## Tasks to perform
1. From the supplied text on the OFN API, list the two ways of passing the API key and the two tools used to document the API, four items in all.
2. According to the supplied text on the OFN API, which serialization solution does that API use?
3. Using the supplied text on the OFN API, explain in one to three sentences why it is acceptable for the api/products/bulk_products endpoint to have a different url from the main /products route.

## Supplied text
§
OFN API is no longer based on Spree's API and only includes OFN specific endpoints.
We use swagger and json-api to document the OFN API. You can see the documentation here: https://app.swaggerhub.com/apis/luisramos0/the-open_food_network/0.1
To access the API, you need an API key. This can be found in the admin
backend at the right of the edit user page. That can be passed with the
X-Spree-Token
request header, or the token
query parameter.
The user api key can be found in the OFN backoffice: click on the menu Users, select the user that will use the API, see "API KEY".
The OFN API is implemented in a specific namespace /api. There are quite a few endpoints that are not under /api that render json, particularly in /admin (where they are mixed with html rendering endpoints). We do not consider these endpoints as part of the OFN API.
AMS is the serialization solution used in the OFN API, that means we stopped using rabl files in OFN. In OFN codebase, there should be no API code under app/views because AMS serializers should all be under /app/serializers.
To build a new API endpoint first you need to check what endpoint or action you what to add. There's a API specific routes file for API routes here.
We will use api/products/bulk_products as our "good" example, you can see this endpoint is a specific GET endpoint in the api routes file here.
Some comments about this example api/products/bulk_products endpoint:
- this could be the default index endpoint in the main /products route but because it's returning "products the user can edit" and not "all products the user can see", it's acceptable to have it in a different url, in this case api/products/bulk_products. The name bulk refers to the client page that uses this endpoint, ideally this should not be the case the the endpoint should only refer to the data it returns, not its clients. In this case a better name would be for example api/products/editable.
All API controllers are now under app/controllers/api here.
§
## Available data

ML estimates for real and hypothetical materials (not calculations)

Co2SnPb3S6O24 [C2/m] by ML-r2SCAN shifted to the HSE06 gap => onset of direct absorption at 10 per μm 6.09 eV
AuAlTe [C2/m] by ML-r2SCAN+rVV10 => zero point energy 29.0 meV/atom
SrLa2GeO6 [R3] by ML-DFT (r2SCAN) => density 6.05 g/cm³
Sr2Ir3O8 [C2/m] by ML-DFT (r2SCAN) => minimum lattice thermal conductivity 0.87 W/(m K)
Bi3MgZn [Pmmm, orthorhombic] by ML-DFT (r2SCAN) => elastic constant (C11) 61 GPa
Co4IrSb3Ti3Zn [P4/nmm, tetragonal] by ML-DFT (r2SCAN) => size of the spin polarisation at Fermi level 55.2 %
HgSbSe3F [P3m1] by ML-r2SCAN+rVV10 => cohesive energy 2.67 eV/atom
B6Ba3Ge2O16 [P-1, triclinic] by ML-DFT (r2SCAN) => universal anisotropy index 1.32
Ag2HfO3 [P2_1/m, monoclinic] by ML-r2SCAN+rVV10 => net moment 0.000 μB/atom
Ca8Fe5Ga3O20 [P1, triclinic] by ML-r2SCAN+U => hole mass (along c) 1.38 m_e
AgBaF9In2 [P-31m, trigonal] by ML-DFT (r2SCAN) => net moment 0.000 μB/atom
H5Pb6Tl [C2/m, monoclinic] by ML-r2SCAN+rVV10 => cohesive energy 2.60 eV/atom
Au2Fe3Mn3 [I4/m, tetragonal] by ML-DFT (r2SCAN) => longitudinal sound speed 4.32 km/s
CuYTe2 [P3m1] by ML-r2SCAN+rVV10 shifted to the HSE06 gap => estimated onset above band gap 0.944 eV
Cl8Li2PbPu [P-1, triclinic] by ML-r2SCAN+rVV10 shifted to the HSE06 gap => onset of direct absorption at 10 per μm 3.16 eV
AsBaBiW2 [P4/nmm, tetragonal] by ML-r2SCAN+rVV10 => absorption of a small sphere in water (400 to 700 nm) 11.5 μm²/μm³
At the ML-r2SCAN level, BaCuGaF6 (C2, No. 5) shows a max. longitudinal piezo coefficient e of 0.32 C/m². At the ML-r²SCAN and PBEsol+U level, InCr3TiSe8 (R3m, No. 160) shows a max. longitudinal piezo coefficient e of 0.13 C/m². At the ML-r²SCAN+U and HSE06 level, Ca2V3O8 (P1, No. 1) shows a max. longitudinal piezo coefficient e of 1.18 C/m². According to ML-r2SCAN, Mg2SiS3 (Imm2) has a max. longitudinal piezo coefficient e of 0.38 C/m². At the ML-r²SCAN+U and HSE06 level, CaLaMnHfO6 (P1) shows a max. longitudinal piezo coefficient e of 0.58 C/m². At the ML-r²SCAN+rVV10 and r²SCAN level, ordered Y2Te1.5Se1.5 (R3m, No. 160) shows a max. longitudinal piezo coefficient e of 0.23 C/m². At the ML-r2SCAN level, CuZnAlSe3 (Cm, No. 8) shows a max. longitudinal piezo coefficient e of 0.10 C/m². According to ML-r²SCAN+rVV10 and r²SCAN, LiZn3InS5 (P1) has a max. longitudinal piezo coefficient e of 0.27 C/m². At the ML-r2SCAN level, Cu2BeAl2S5 (Cm, No. 8) shows a max. longitudinal piezo coefficient e of 0.17 C/m². According to ML-r2SCAN, Ba2Sn11O24 (P1) has a max. longitudinal piezo coefficient e of 0.34 C/m². According to ML-r2SCAN, Sr3B2N4 (P212121, No. 19) has a max. longitudinal piezo coefficient e of 0.16 C/m². At the ML-r2SCAN level, Ca2MgZn3Si4Ge2P12 (P21) shows a max. longitudinal piezo coefficient e of 0.44 C/m². According to ML-r2SCAN, Gd8Bi7MoO24 (Pca21) has a max. longitudinal piezo coefficient e of 0.95 C/m². According to ML-r2SCAN, CeYO2Te (I4mm, No. 107) has a max. longitudinal piezo coefficient e of 0.75 C/m². At the ML-r²SCAN+rVV10 and r²SCAN level, FrNaCdS2 (Imm2, No. 44) shows a max. longitudinal piezo coefficient e of 0.28 C/m². At the ML-r2SCAN level, BaIn2GeS6 (P1, No. 1) shows a max. longitudinal piezo coefficient e of 0.76 C/m².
In0.125Ga0.875As/In0.4375Al0.5625As0.9375P0.0625 on AlAs(001) | ML-HSE06 + spin-orbit coupling (remark: this method failed a lab check) | band offset CBM(In0.4375Al0.5625As0.9375P0.0625) − CBM(In0.125Ga0.875As) 0.37 eV
junction between In0.4375Al0.5625As0.5Sb0.5 and AlSb, strained to In0.8125Al0.1875As (001) | ML-HSE06 + spin-orbit coupling (remark: this method failed a lab check) | band offset CBM(AlSb) − CBM(In0.4375Al0.5625As0.5Sb0.5) 0.25 eV
GaAs/In0.625Ga0.375As on GaAs(001) | ML-HSE06 + spin-orbit coupling (remark: this method failed a lab check) | band offset CBM(In0.625Ga0.375As) − CBM(GaAs) -0.47 eV
junction between Ga0.1875Al0.8125P and Ga0.5Al0.5As, strained to In0.0625Ga0.9375P (001) | ML-HSE06 + spin-orbit coupling (remark: this method failed a lab check) | band offset CBM(Al0.5Ga0.5As) − CBM(Al0.8125Ga0.1875P) 0.29 eV
ZnS0.25Te0.75/ZnS0.375Te0.625 on InP(001) | ML-HSE06 + spin-orbit coupling (remark: this method failed a lab check) | band offset CBM(ZnS0.375Te0.625) − CBM(ZnS0.25Te0.75) -0.08 eV
junction between GaAs and GaP0.1875As0.8125, strained to InP (001) | ML-HSE06 + spin-orbit coupling (remark: this method failed a lab check) | band offset CBM(GaAs0.8125P0.1875) − CBM(GaAs) 0.10 eV
junction between Ga0.4375Al0.5625As and Hg0.25Cd0.75S0.4375Se0.5625, strained to InP (001) | ML-HSE06 + spin-orbit coupling (remark: this method failed a lab check) | band offset CBM(Hg0.25Cd0.75S0.4375Se0.5625) − CBM(Al0.5625Ga0.4375As) -1.10 eV
junction between Hg0.125Mg0.875S0.9375Te0.0625 and GaSb0.375As0.625, strained to InP (001) | ML-HSE06 + spin-orbit coupling (remark: this method failed a lab check) | band offset CBM(GaAs0.625Sb0.375) − CBM(Hg0.125Mg0.875S0.9375Te0.0625) -0.23 eV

Values estimated by a neural network for materials that may not exist (not simulated directly)

## Ag3Al4 (R-3)
ML-DFT (r2SCAN) results
Young's modulus: 83 GPa

## TmMg6Ge6 (Amm2)
ML-DFT (r2SCAN) results
Young's modulus: 77 GPa

## Pd2MgCa2 (P4/mbm)
ML-DFT (r2SCAN) results
Young's modulus: 66 GPa

## Sc3LaSe6 (P21/m)
ML-DFT (r2SCAN) results
Young's modulus: 84 GPa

compound, symmetry, case, method, remark, result
hexagonal Dy(10-10)/hexagonal MoSe2(0001), -, -, ML-r²SCAN+rVV10, this method failed a lab check, work of separation 1.42 J/m²
Sn2GeRuS4, Cc, -, ML-HSE, -, predicted band gap 1.69 eV
P63mc AlN(0001)A on Fm-3m Na2S(111), -, -, ML-r²SCAN+rVV10 with HSE06 band edges, -, valence offset (film less substrate) 0.40 eV
TiRhSb, "F-43m, #216", "Sb vacancy (V_Sb), in the growth that favours it most", ML-r²SCAN with HSE06 band edges, further charges may be stable, formation energy with Fermi level in mid gap 4.03 eV
Li2RbPS4, "P-42_1m, #113", -, ML-r²SCAN+rVV10, -, mean electron mass 0.70 m_e
Bi, R-3m, dilute Au solute, ML-r²SCAN+rVV10, -, heat of solution from its element 0.82 eV
In6ZnAlSc12, "Cmc2_1, #36", -, ML-r²SCAN, -, plasma frequency 1.54 eV
CuLaGeO, "P4/nmm, #129", -, ML-r²SCAN, -, predicted band gap 0.00 eV
"trigonal HfS2(0001)/anti-Ruddlesden–Popper Ca4Bi2O(001) heterojunction, lattice match 2", -, -, ML-r²SCAN+rVV10 with HSE06 band edges, -, valence offset (film less substrate) -1.96 eV
InNi3Ca3(1 0 1), "Pnma, #62", -, ML-r²SCAN, -, surface energy 0.78 J/m2
tetragonal MnGa(001)/fcc Rh(111), -, -, ML-r²SCAN+rVV10, this method failed a lab check, work of separation 4.93 J/m²
Fe10W2Y, "Immm, #71", -, "ML-r²SCAN, quasi-harmonic to first order", -, mean linear thermal expansion at 300 K by r2SCAN 8.9 10⁻⁶/K
LiBe3O5B(1 0 1), "P2_1, #4", -, ML-r²SCAN, -, ionization energy 6.39 eV
RhCoPr2O6, "P2_1/c, #14", -, ML-HSE, 4f levels left out, predicted band gap 2.08 eV
In5Ti4Te2S8, "Pnma, #62", -, ML-r²SCAN, -, bulk modulus 34.6 GPa
Sn2Pt, "P-3m1, #164", -, ML-r²SCAN+rVV10, -, mean linear thermal expansion at 300 K 12.9 ppm/K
§
## Task solutions
1.
- The X-Spree-Token request header
- The token query parameter
- swagger
- json-api

2. AMS.

3. The endpoint returns "products the user can edit" and not "all products the user can see". For that reason it is acceptable to have it in a different url, even though it could be the default index endpoint in the main /products route.